WHAT IS EXPECTED: Among the lines below, tally those that contain "type" and respond with the total only.

INPUT FOR THIS TASK:
+ + + + + + +

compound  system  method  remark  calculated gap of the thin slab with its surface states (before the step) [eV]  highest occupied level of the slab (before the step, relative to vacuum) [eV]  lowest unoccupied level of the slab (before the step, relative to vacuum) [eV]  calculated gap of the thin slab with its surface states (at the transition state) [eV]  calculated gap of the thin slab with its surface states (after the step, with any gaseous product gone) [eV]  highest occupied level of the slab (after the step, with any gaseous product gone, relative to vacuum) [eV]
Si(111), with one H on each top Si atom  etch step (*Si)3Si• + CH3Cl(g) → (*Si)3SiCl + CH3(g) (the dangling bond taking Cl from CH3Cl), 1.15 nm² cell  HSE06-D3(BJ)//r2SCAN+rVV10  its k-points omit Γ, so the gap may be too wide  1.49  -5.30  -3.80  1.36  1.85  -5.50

+ + + + + + +

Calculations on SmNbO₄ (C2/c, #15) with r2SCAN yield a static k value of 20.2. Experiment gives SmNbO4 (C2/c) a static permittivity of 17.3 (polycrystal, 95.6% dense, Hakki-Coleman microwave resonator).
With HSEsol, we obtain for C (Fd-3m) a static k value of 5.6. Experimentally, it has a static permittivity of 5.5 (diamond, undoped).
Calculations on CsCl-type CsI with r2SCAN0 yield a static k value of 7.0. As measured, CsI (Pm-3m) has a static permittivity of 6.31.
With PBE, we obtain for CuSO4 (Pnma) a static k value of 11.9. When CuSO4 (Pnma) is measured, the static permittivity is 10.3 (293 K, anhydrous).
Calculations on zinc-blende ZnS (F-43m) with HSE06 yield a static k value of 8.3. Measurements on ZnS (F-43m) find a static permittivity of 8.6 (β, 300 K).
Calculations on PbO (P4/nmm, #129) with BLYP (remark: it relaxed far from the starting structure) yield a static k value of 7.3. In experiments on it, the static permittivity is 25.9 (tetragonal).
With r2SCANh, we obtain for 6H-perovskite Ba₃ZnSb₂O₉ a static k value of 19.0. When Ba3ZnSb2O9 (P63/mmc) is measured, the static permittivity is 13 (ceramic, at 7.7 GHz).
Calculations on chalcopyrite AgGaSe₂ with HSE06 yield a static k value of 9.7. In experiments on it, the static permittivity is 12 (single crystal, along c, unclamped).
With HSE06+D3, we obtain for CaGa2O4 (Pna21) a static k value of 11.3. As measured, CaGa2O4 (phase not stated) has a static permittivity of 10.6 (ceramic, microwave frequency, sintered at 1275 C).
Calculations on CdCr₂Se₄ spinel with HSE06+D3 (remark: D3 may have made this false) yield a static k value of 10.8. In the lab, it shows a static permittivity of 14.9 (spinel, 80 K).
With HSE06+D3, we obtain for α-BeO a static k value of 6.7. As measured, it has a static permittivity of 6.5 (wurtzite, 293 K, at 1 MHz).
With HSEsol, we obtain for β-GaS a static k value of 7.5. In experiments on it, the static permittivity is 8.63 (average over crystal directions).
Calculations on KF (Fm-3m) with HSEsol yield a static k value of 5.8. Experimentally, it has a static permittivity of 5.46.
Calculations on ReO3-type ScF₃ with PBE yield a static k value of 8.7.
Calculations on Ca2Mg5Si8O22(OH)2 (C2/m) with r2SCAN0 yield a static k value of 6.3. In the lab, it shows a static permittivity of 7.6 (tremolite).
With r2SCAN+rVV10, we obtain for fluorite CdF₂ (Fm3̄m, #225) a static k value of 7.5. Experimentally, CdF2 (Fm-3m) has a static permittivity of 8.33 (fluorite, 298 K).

+ + + + + + +

YOUR SOLUTION: 2